### [Exercise directions]
Among the lines of the records, please find those that contain the word "volume" and copy them.

### [Data for analysis]

Simulation summary

With HSE06 hybrid DFT, we obtain for tellurium (P3_121) (shear strain of +1.5% between the [0001] and [1-100] directions) (remark: without LO-TO splitting) a highest-frequency Γ mode without LO–TO splitting of 158 cm^-1. Experiment gives unstrained Te (trigonal, P3121) a highest zone-centre phonon of 140 cm⁻¹ (300 K, Raman scattering).
Calculations on NiTaP2 (P6_3/mmc) with DFT (PBEsol) (remark: without LO-TO splitting) yield a highest-frequency Γ mode without LO–TO splitting of 368 cm^-1.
Calculated properties

[r2SCAN+U+rVV10] BaAgMnCl6 [P-31c]: calculated band gap = 0.00 eV
[r2SCAN+rVV10] NbSe2 [P63mc]: calculated band gap = 0.00 eV [observed: NbSe2 (P63/mmc): band gap = 0 eV (a metal, no gap)]
[HSE06] MnZr(BO3)2 [R-3]: calculated band gap = 4.77 eV
[r2SCAN] CuPd2Te2 [Ibam]: calculated band gap = 0.00 eV
[r2SCAN] La6RuIr2Pt [R3]: calculated band gap = 0.00 eV
[HSE06] Ba6Sc2Al4O15 [P2/c]: calculated band gap = 5.37 eV
[HSE06] Na2CoTiF8 [Cmmm]: calculated band gap = 3.33 eV
[HSE06] LiAc2HS3 [Immm]: calculated band gap = 1.98 eV
[HSE06] CsRbGeCl4 [I4mm]: calculated band gap = 2.15 eV
[HSE06] Tl3PbZn2F9 [P-3m1]: calculated band gap = 4.93 eV
[HSE06] C20H16Br2 [P-1]: calculated band gap = 3.89 eV
[r2SCAN] Zr3Pd2Al4 [C2/m]: calculated band gap = 0.00 eV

Q: What does SevenNet-l3i5 (machine-learned potential) give for tetragonal TiMo5Al2 [P-4m2]?
A: The elastic constant C44 is 64.47 GPa, the Poisson's ratio (Hill average) is 0.352, the longitudinal speed of sound in a polycrystal is 6.433 km/s, the transverse speed of sound in a polycrystal is 3.076 km/s and the elastic Debye temperature is 414.3 K.

Q: What does r2SCAN give for tetragonal Sc3Ni2Ag [P4/mmm] (ε_biax = -1.2% in the (100) plane)?
A: The volume is 16.9 Å³ per atom.

Task: estimate the r2SCAN result for orthorhombic Ti7W5 [Cmmm].
Answer: longest distance from Ti to its first shell of neighbours 3.510 Å

Q: What does HSE06 give for K2NiF4-type dicalcium silicate [I4/mmm] (pressurized to 4 GPa)?
A: The change in volume is -2.200 %.

Task: estimate the PBEsol result for monoclinic Ti3Co2PtSi3 [Cm] (+3% axial strain in the [001] direction).
Answer: density of states within about 0.2 eV of the Fermi level 0.711 states/eV per atom, energy relative to the unstrained cell 6.379 meV/atom and uniaxial stress, positive in tension 4.820 GPa

As measured, CdZnSe2 (alloy, F-43m) has a band gap of 2.1 eV (experimental value quoted from Adachi's 2009 compilation).
Q: What does SCAN give for trigonal CdZnSe2 [P3m1]?
A: The calculated band gap is 1.12 eV.

Q: What does r2SCAN give for tetragonal Sr2Sc2O5 [P4/mmm] (ε_biax = -1.5% in the (100) plane)?
A: The energy relative to the unstrained cell is 2.241 meV/atom and the mean in-plane stress, positive in tension is -1.839 GPa.

Task: estimate the r2SCAN result for hexagonal TiNiGe [P-6m2].
Answer: density of states within about 0.2 eV of the Fermi level 0.625 states/eV per atom, mean Fermi velocity 3.180 10⁵ m/s, shear modulus (Hill average) 82.07 GPa, Young's modulus (Hill average) 211.6 GPa, elastic constant C11 317.5 GPa and elastic constant C12 141.3 GPa

Q: What does MACE-MPA-0 (machine-learned potential) give for cubic MgCr5S8 [F-43m]?
A: The bulk modulus is 78 GPa.

Q: What does PBEsol give for orthorhombic Ag3GeS4 [Pmn21]?
A: The formation energy is -0.17 eV per atom.

Q: What does N12-SX give for rhombohedral Sc5CuSe6S2 [R3m] ((0001)-plane biaxial strain: +1%, cell clamped out of plane)?
A: The calculated smallest direct gap is 1.911 eV.

Q: What does BEEF-vdW give for cubic TbPtP [F-43m]?
A: The lowest optical phonon at the zone centre (negative if imaginary) is 96.76 cm⁻¹.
Simulation summary

Formula  Symmetry  Case  Functional  Remark  Result
Sn₃Zr₂Se₁₀  C2/m  freestanding sheet, layer count 2  LDA (VWN)  -  calculated smallest direct gap 0.732 eV
Zr₅HfN₆  P-6m2  scandium-on-zirconium substitution (Sc_Zr) (site 1 of 3), substitution level 1/20  HSE06  doubtful  substitution energy -0.08 eV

### [Task solution]
A: The volume is 16.9 Å³ per atom.
A: The change in volume is -2.200 %.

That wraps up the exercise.